Virtual Audio Cable (VAC)
20+ years of experience. Connects audio apps together since 1998.
VAC driver supports two API sets: common driver API to interact with driver and cable parameters/states, and filter API to interact with a particular Kernel Streaming filter exposed by the driver. For every Virtual Cable, the driver creates two filters: capture and render. Every filter exposes Wave and Topology pins: wave pin is used for data transfer, topology pins are used for endpoint naming, volume control or some other purposes.
To access each API, user-mode client process should obtain the appropriate device interface path. This path should be passed to CreateFile to access (open) the interface, and then DeviceIoControl should be used to communicate with the driver.
Driver API can be used to control all VAC driver functions, as VAC Control Panel does (Control Panel uses Driver API for this).

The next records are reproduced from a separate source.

- Al2TaN3O in Immm, No. 71: HISS theoretical VBM–CBM gap 0.0 eV
- Hf2FePtSb2 in I-42d: HSE06 theoretical VBM–CBM gap 1.7 eV
- AgNi3Al4 in P4/mmm, No. 123: HSE06 theoretical VBM–CBM gap 0.0 eV
- CaAl2Te4 in I422: AM05 theoretical VBM–CBM gap 1.4 eV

Simulation summary

rSCAN run on marcasite-type OsAs2 (remark: doubtful) finished: electron band mass = 0.80 m0
PBEsol run on AlPb3 (space group Pm-3m) finished: cell volume per atom = 27.6 Å³/atom
PBEsol run on half-Heusler ScNiSb (space group F-43m), -2.4% [001] uniaxial strain finished: strain energy per atom = 6.707 meV/atom, uniaxial normal stress (compression negative) = -4.907 GPa
PET-OMAD-S (machine-learned potential) run on BaFe2P2 (space group I4/mmm) finished: arithmetic mean of the Voigt and Reuss shear moduli = 53.99 GPa, VRH-averaged elastic modulus E = 131.7 GPa, elastic tensor component C11 = 183.4 GPa, elastic tensor component C12 = 61.09 GPa, elastic tensor component C13 = 44.95 GPa, elastic tensor component C33 = 87.63 GPa
PBEsol run on Na2HgS2 (space group I4/mmm) (remark: without LO-TO splitting) finished: ω_max(Γ) = 371 1/cm
PBE run on zincblende GaAs (space group F-43m), pressurized to 2 GPa finished: cell volume per atom = 23.0 Å³/atom [lab value: GaAs (F-43m) at ambient pressure: volume 22.59 Å³/atom (diffraction)]
PBEsol run on AlB2-type LuB2 finished: ab-plane ρ × λ = 9.442 10⁻¹⁶ Ω m², ρ0λ along c = 11.48 10⁻¹⁶ Ω m², Poisson's ratio νH in the Hill approximation = 0.128, polycrystalline P-wave velocity = 6.592 km s⁻¹, transverse sound velocity vt of the polycrystalline aggregate = 4.307 km s⁻¹, Debye temperature (elastic) = 634.5 K
optB88-vdW run on Rb4IBr3 (space group Pm-3m) finished: bulk modulus = 14 GPa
| formula | symmetry | functional | remark | highest Γ-point phonon frequency [cm⁻¹] |
|---|---|---|---|---|
| Ba4Ce2In2O11 | Pm | r²SCANh | without LO-TO splitting | 706 |
| Gd3AlO6 | Cmc21 | r²SCAN+rVV10 | without LO-TO splitting | 750 |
Computed values

[PBE0, of the electrons alone, at long wavelengths] pyrochlore Y2Hf2O7 (Fd-3m): birefringence Δn = 0.000, index of refraction = 1.988
[Boltzmann equation in PET-MAD, on a structure that the potential relaxed and DFT didn't] Ga2ZnTe4 (I-4), temperature: 300: relative weight of the Wigner coherence term in κ_lat at room temperature (BTE with an ML interatomic potential) = 0.67 %, 4ph share of the total scattering rate of heat-carrying phonons at room temperature (phonon BTE with an ML potential) = 7.5 %, phonon mean free path at 50% cumulative lattice thermal conductivity at room temperature (BTE, machine-learning potential) = 99.2 nm, BTE-calculated a-axis lattice thermal conductivity κL at room temperature using a machine learning potential (MLP) = 5.79 W m-1 K-1, lattice thermal conductivity along the b axis at room temperature from the Boltzmann transport equation with a machine-learning potential = 5.79 W m-1 K-1, lattice thermal conductivity κL in the c direction at room temperature from the phonon BTE with a machine learning interatomic potential = 6.80 W m-1 K-1
[r2SCAN with independent particles and HSE06's gap] BiYCaSrO6 (P-1): Abbe value = 24.6, spread of the absorption onset energy E_onset between polarisations = 0.04 eV, high-frequency dielectric constant ε∞ in the independent-particle approximation = 3.92, maximum theoretical power conversion efficiency (PCE) of a solar absorber layer 500 nm thick = 0.0 %, absorption coefficient at 589 nm = 0.00 per μm
[Kwant, on bands from HSE06 with spin-orbit coupling] GaMg2SbN4 (Pc), donors: 5, acceptors: 5, bias: 0.3: tunneling current density at 0.3 V reverse bias = -2.1 log₁₀ of A/cm², zero-bias tunnelling resistance-area product R0A = 3.2 log₁₀ of Ω cm², forward peak current density of the tunnel junction = -5 log₁₀ of A/cm²
[r2SCAN0] rhombohedral perovskite AlLaO3: formation energy = -3.71 eV atom⁻¹ [experiment: formation enthalpy -1801.6 kJ/mol, or -3.7345 eV/atom (perovskite, 298 K)]
[DD-RSH-CAM with spin-orbit coupling] Cu2PbO2 (C2/c): theoretical band gap = 1.67 eV [experiment: band gap 1.7 eV (powder, optical measurement)]
[r2SCAN] Sr2SbCl (R-3m), (0001) surface (remark: may be polar): γ_surf = 0.55 J m-2
[r2SCAN] ZrHfSb (P4/nmm), (1 1 0) surface: WF = 3.62 eV
[r2SCAN] Cs2LiTbCl6 (Fm-3m), (100) surface: γ_surf = 0.23 J m-2
[r2SCAN] MoSc2O6 (P4_2/mnm): crystallographic density Dx = 4.45 g/cm^3, E_compound − E_competing phases = 50 meV atom⁻¹, cohesion energy = 6.47 eV atom⁻¹
[HSEsol] SnAl4S8 (R3m): formation energy = -1.04 eV atom⁻¹
[r2SCAN+rVV10] In2TeSe (P-6m2): theoretical band gap = 0.40 eV
[r2SCAN+rVV10] Ga3LaCaS7 (Cmm2), (1 3 1) surface: γ_surf = 0.67 J m-2
[r2SCAN] AlTi8 (Cmcm): shear modulus G = 57 GPa, tensile modulus = 148 GPa
[r2SCAN+rVV10] MgDy4S7 (Cm), (1 0 1) surface: γ_surf = 0.75 J m-2
[r2SCAN] ZrPd8In7 (Pm-3m): formation energy = -0.60 eV atom⁻¹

There are several ways to obtain device interface paths; the simplest is the following:
To obtain common VAC driver interface path, pass VAC product GUID (83ed7f0e-2028-4956-b0b4-39c76fdaef1d) to SetupAPI functions. Then append API interface GUID (0d13c528-a6fc-47f1-8fee-c5dd46f1fbb1, defined in vacapi.h) with a separating backslash, to form Driver API interface path, and pass it to CreateFile. Then use file handle to call DeviceIoControl.
vacapi.h (MS VC++ syntax) defines supported driver functions and request data structures. Every driver request must be passed with a header (DriverReq), containing API version number in ApiVer. All driver request structures are derived from DriverReq. Driver version 4.70 supports API version 6, driver versions 4.60-4.66 support API version 5.
After filling the appropriate data structure, call DeviceIoControl with the appropriate function code (IoCtl_Local_Xxx) in dwIoControlCode, request data pointer and size in lpInBuffer/nInBufferSize, and optional return data buffer/size in lpOutBuffer/nOutBufferSize.
You can download the examples for API version 5 and for API version 6.
All requests are divided into driver-related and cable-related requests. Driver requests perform operations concerning the entire driver, while cable requests are focused on a particular cable.
All cable request data structures are derived from CableReq, specifying zero-based cable number/index in CableNum.
VAC filter API can be used to access some private functions of the KS wave filter. The API should be accessed via system-defined KS interface path. This interface path can be obtained several ways:
After obtaining wave filter interface path, open it with CreateFile, and use DeviceIoControl to send a KS property request, specifying IOCTL_KS_PROPERTY in dwIoControlCode, a pointer and size of KSPROPERTY structure in lpInBuffer/nInBufferSize, and optional data pointer/size in lpOutBuffer/nOutBufferSize.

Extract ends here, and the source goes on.